This is used for processing TEI item data into JSON format for the cudl-viewer. It is used in the cudl data processing workflow, as a layer on the lambda function that converts item data.
IT IS IMPORTANT THAT THE DIRECTORY STRUCTURE IS PRESERVED as this is referenced in the lambda code.
First ensure that you have committed and pushed any changed to git.
Then install the required modules:
pip install -r requirements.txt
To publish the version to s3 run the following script
Required: Python3.8, AWS credentials configured for use.
python3 publish_xslt_to_s3.py
This script will zip up the xslt and uploads to s3.

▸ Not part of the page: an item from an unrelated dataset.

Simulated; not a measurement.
{"formula": "Ca5Ta4O15", "space_group": "P-3c1", "property": "orbital make-up of the electronic states", "method": {"name": "r²SCAN, with Löwdin's projections of the states", "program": "our DFT code", "known_error": "In our tests on 61 crystals, our DFT code and VASP agreed within 0.05 eV on a centre and 1 point on a share nine times in ten, but another choice of orbitals often changes a share by 10 to 60% of itself, and typically moves a centre by 0.1 eV, or by 0.3 for an early metal's d and 0.7 for a metal's p."}, "notes": ["Our DFT code projects the states on free atoms' orbitals, made orthogonal by Löwdin's method, and our own script averages over energy, so counts and shares are approximate.", "A shell's centre is the mean energy of the middle 80% of its filled states, over all its element's atoms, and its marks are the means around their 10% and 90% points. Its count includes its share of the bonds, so a formally empty shell has one too.", "What a shell has below the lowest energy that is counted, as in the 2s bands of N, O and F, is left out, so its count can be short.", "Energies are from the valence-band top, and states are counted down to −12 eV. A shell may have gaps between its marks, so its centre is a mean and needn't be a level. Weight in a distant band can pull a mark far out, and the centre too.", "The shares of the highest filled and the lowest empty state are means over any states that are degenerate with them. Those within 0.3 eV can differ, since a flatter band nearby can outweigh that state.", "The rest of the states lies in shells that aren't named, such as most elements' outer s, or in no orbital, as between the atoms. Most metals' empty p shells aren't projected on, so their neighbours' counts and shares take in part of that weight.", "The empty d shell of Ca is projected on for the shares, and not for the counts.", "The d shell of Ca is wide enough to take in part of the neighbours' states, so its weight in the filled states can be too high.", "These states are calculated without spin–orbit coupling, which would split Ta 5d.", "The remaining notes are on the crystal's structure and ground state.", "In a wide-gap oxide of Ti, V, Nb, Ta, Mo or W, the gap in r²SCAN is typically 0 to 15% below the measured edge of absorption, by our tests."], "caution": "The crystal's structure or ground state is in some doubt; see the notes after the results.", "structure": {"cell": {"a": 5.506, "c": 22.698}, "sites": [["Ca", "2a", 0, 0, 0.25], ["Ca", "4d", "1/3", "2/3", 0.0194], ["Ca", "4d", "1/3", "2/3", 0.3671], ["Ta", "4c", 0, 0, 0.0927], ["Ta", "4d", "1/3", "2/3", 0.198], ["O", "6f", 0.4251, 0, 0.25], ["O", "12g", 0.0657, 0.3339, 0.444], ["O", "12g", 0.0823, 0.3248, 0.6549]], "relaxed_in": "r²SCAN", "starting_structure": "a guess, made by putting other elements into another crystal's structure, and relaxing or resizing it with learned potentials"}, "values": {"filled_shells": {"Ta 5d": {"electrons_per_atom": 2.4, "centre_eV": -3.23, "lower_mark_eV": -4.6, "upper_mark_eV": -1.5}, "O 2p": {"electrons_per_atom": 5.1, "centre_eV": -1.79, "lower_mark_eV": -4.0, "upper_mark_eV": -0.3}}, "shares_within_0.3_eV_of_the_valence_band_top_percent": {"O 2p": 95, "Ca 3d": 2, "Ta 5d": 1, "the rest": 2}, "shares_within_0.3_eV_of_the_conduction_band_bottom_percent": {"Ta 5d": 79, "O 2p": 15, "Ca 3d": 3, "the rest": 4}, "shares_of_the_highest_filled_state_percent": {"O 2p": 96, "Ca 3d": 2, "Ta 5d": 1, "the rest": 1}, "shares_of_the_lowest_empty_state_percent": {"Ta 5d": 77, "O 2p": 11, "Ca 3d": 3, "the rest": 9}}, "ground_state": {"method": "r²SCAN", "program": "our DFT code", "energy_above_hull_meV_per_atom": 3, "magnetic_order": "none"}, "notes_on_the_results": {"notes": ["The remaining notes are on the crystal's structure and ground state.", "Learned potentials relaxed some other structures of this formula and put them higher, and DFT didn't calculate them, so one may still be lower."]}, "run_times": {"this_property": ["Our DFT code, r²SCAN single point with density of states, 2 runs (48 atoms, 108 k-points, 432-point k-mesh for the density of states): 76 to 77 s each on 16 vCPUs (AMD EPYC).", "Of these, the runs added for the analysis of the shells (methods run: r²SCAN) used 20 vCPU-minutes.", "Of these, the runs added for the analysis of the band edges (methods run: r²SCAN) used 21 vCPU-minutes.", "A calculation may also rest on runs that weren't added for it."]}}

Once done remember the commit the new version with
git add VERSION
git commit -m "Releasing new version"
git push
Once complete you can deploy the new version by editing the configuration in https://github.com/cambridge-collection/cudl-terraform
- Java JDK
- Saxon JAR (https://www.saxonica.com/download/download_page.xml)
- Apache Ant (https://ant.apache.org/)
Link a local checkout of the TEI data into the 'data' folder under the root level, e.g.

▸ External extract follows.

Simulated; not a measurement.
{"formula": "Ca6Ag2N", "space_group": "P2_1/c", "property": "relaxed structure and formation energy", "method": {"name": "r²SCAN", "program": "dft", "known_error": "On alloys and other crystals with few anions or none in our tests, it missed measured formation enthalpies by 0.05 eV per atom and volumes by 1.5% on average. Its competing phases and elements may have used any of our builds. Put on one zero, their energies agreed within 0.13 meV per atom in nine of ten, but about one magnetic run in fifty ended in another state."}, "notes": ["A learned potential took the relaxation's first steps, and DFT finished it. No distortion of lower symmetry was looked for, except any that an order of spins or orbitals brings, so the crystal may be unstable against one.", "The hull is built from a list of measured and predicted phases of these elements, in the same method. Most of those were relaxed by a learned potential and then loosely by DFT, which in a few left the potential's cell as it was.", "In our tests the cohesive energies of 22 transition metals missed by 0.4 eV per atom on average, and a compound carries its elements' errors in proportion.", "The states at the Fermi level are averaged over about 0.1 eV.", "A label such as Ca1 counts that element's sites, in the structure's order.", "The formation energy is relative to fcc Ca, fcc Ag and N₂ molecules.", "Our list of phases has no other structure of this formula, so none was compared."], "structure": {"cell": {"a": 6.927, "b": 7.406, "c": 12.001, "beta": 124.29}, "sites": [["Ca", "4e", 0.1386, 0.0223, 0.2343], ["Ca", "4e", 0.2157, 0.7166, 0.048], ["Ca", "4e", 0.336, 0.1735, 0.0461], ["Ag", "4e", 0.2791, 0.0792, 0.7502], ["N", "2a", 0, 0, 0]], "relaxed_in": "r²SCAN", "before_relaxation": {"source": "a calculated one from the Alexandria database", "space_group": "P2_1/c", "cell": {"a": 6.96, "b": 7.504, "c": 11.97, "beta": 124.46}, "sites": [["Ca", "4e", 0.1426, 0.0207, 0.2367], ["Ca", "4e", 0.2145, 0.7171, 0.0469], ["Ca", "4e", 0.3365, 0.1728, 0.0453], ["Ag", "4e", 0.2793, 0.0818, 0.7496], ["N", "2a", 0, 0, 0]]}}, "values": {"formation_energy_eV_per_atom": -0.45, "energy_above_hull_meV_per_atom": 3, "cohesive_energy_eV_per_atom": 3.01, "band_gap_eV": 0.0, "states_at_fermi_level_per_eV_per_atom": 0.47, "unenhanced_sommerfeld_coefficient_mJ_per_K2_per_mol_of_atoms": 1.11, "density_g_per_cm3": 3.07, "volume_Å3_per_atom": 28.25, "magnetic_order": "none", "dimensions_of_bonding": 3, "is_polar": false, "nearest_neighbours_Å": {"Ca–N": 2.41, "Ca–Ag": 3.04}, "neighbours": {"Ca1": "1 N at 2.41 Å and 2 Ag at 3.08 and 3.09 Å", "Ca2": "1 N at 2.45 Å, 3 Ag (1 at 3.11, 1 at 3.29 and 1 at 3.43 Å) and 4 Ca at 3.42 to 3.49 Å", "Ca3": "1 N at 2.43 Å, 3 Ag (1 at 3.04, 1 at 3.26 and 1 at 3.42 Å) and 4 Ca (2 at 3.42, 1 at 3.43 and 1 at 3.49 Å)", "Ag": "8 Ca at 3.04 to 3.43 Å", "N": "6 Ca (2 at 2.41, 2 at 2.43 and 2 at 2.45 Å) [NCa₆ octahedron]"}, "lowest_mixture_of_other_formulas": [{"formula": "Ca5Ag3", "space_group": "I4/mcm", "share_of_atoms": 0.444, "formation_energy_eV_per_atom": -0.257, "structure_is_from": "the Materials Project"}, {"formula": "Ca2N", "space_group": "R-3m", "share_of_atoms": 0.333, "formation_energy_eV_per_atom": -0.897, "structure_is_from": "the Materials Project"}, {"formula": "Ca3Ag", "space_group": "Pnma", "share_of_atoms": 0.222, "formation_energy_eV_per_atom": -0.178, "structure_is_by_analogy": true}], "energy_above_that_mixture_meV_per_atom": 3}, "notes_on_the_results": {"notes": ["The relaxed crystal is itself among the listed phases, one from Alexandria.", "No moments survive from a start with parallel spins."]}, "run_times": {"relaxation_and_ground_state": ["The learned potential PET-MAD, first guess at the structure, which DFT may not use (18 atoms): 12 s on 4 vCPUs (AMD EPYC).", "r²SCAN single point (18 atoms, 24 k-points, spin-polarised): 1.7 min on 4 vCPUs (AMD EPYC).", "r²SCAN single point, 3 runs (18 atoms): from 8 s (72 k-points, light settings) to 22 s (72 k-points, spin-polarised, light settings) on 16 vCPUs (AMD EPYC), summing to 51 s.", "r²SCAN relaxation (18 atoms, 72 k-points, 4 steps): 18 s on 16 vCPUs (AMD EPYC).", "r²SCAN single point with band energies (18 atoms, 96 k-points, bands at 160 k-points): 27 s on 16 vCPUs (AMD EPYC).", "Together these used 33 vCPU-minutes."]}}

ln -s ~/projects/cudl-data-source/data/items data
Page transcripts and json can be built locally using:
ant -buildfile ./bin/build.xml
To only build transcripts use:
ant -buildfile ./bin/build.xml "transcripts"
To only build json use:
ant -buildfile ./bin/build.xml "json"
The test suite checks that:
- each JSON file is syntactically valid
- links to transcripts within the JSON resolve to an existing html file
- each html file is pointed to by links within the JSON
Run the tests locally using:
ant -buildfile bin/test.xml
This command initiates a full build of the transcripts and json before running the tests. If you have already built the transcripts and json and wish only to run the tests, use:
ant -buildfile bin/build.xml "tests-only"
The results of the test are written to ./test.log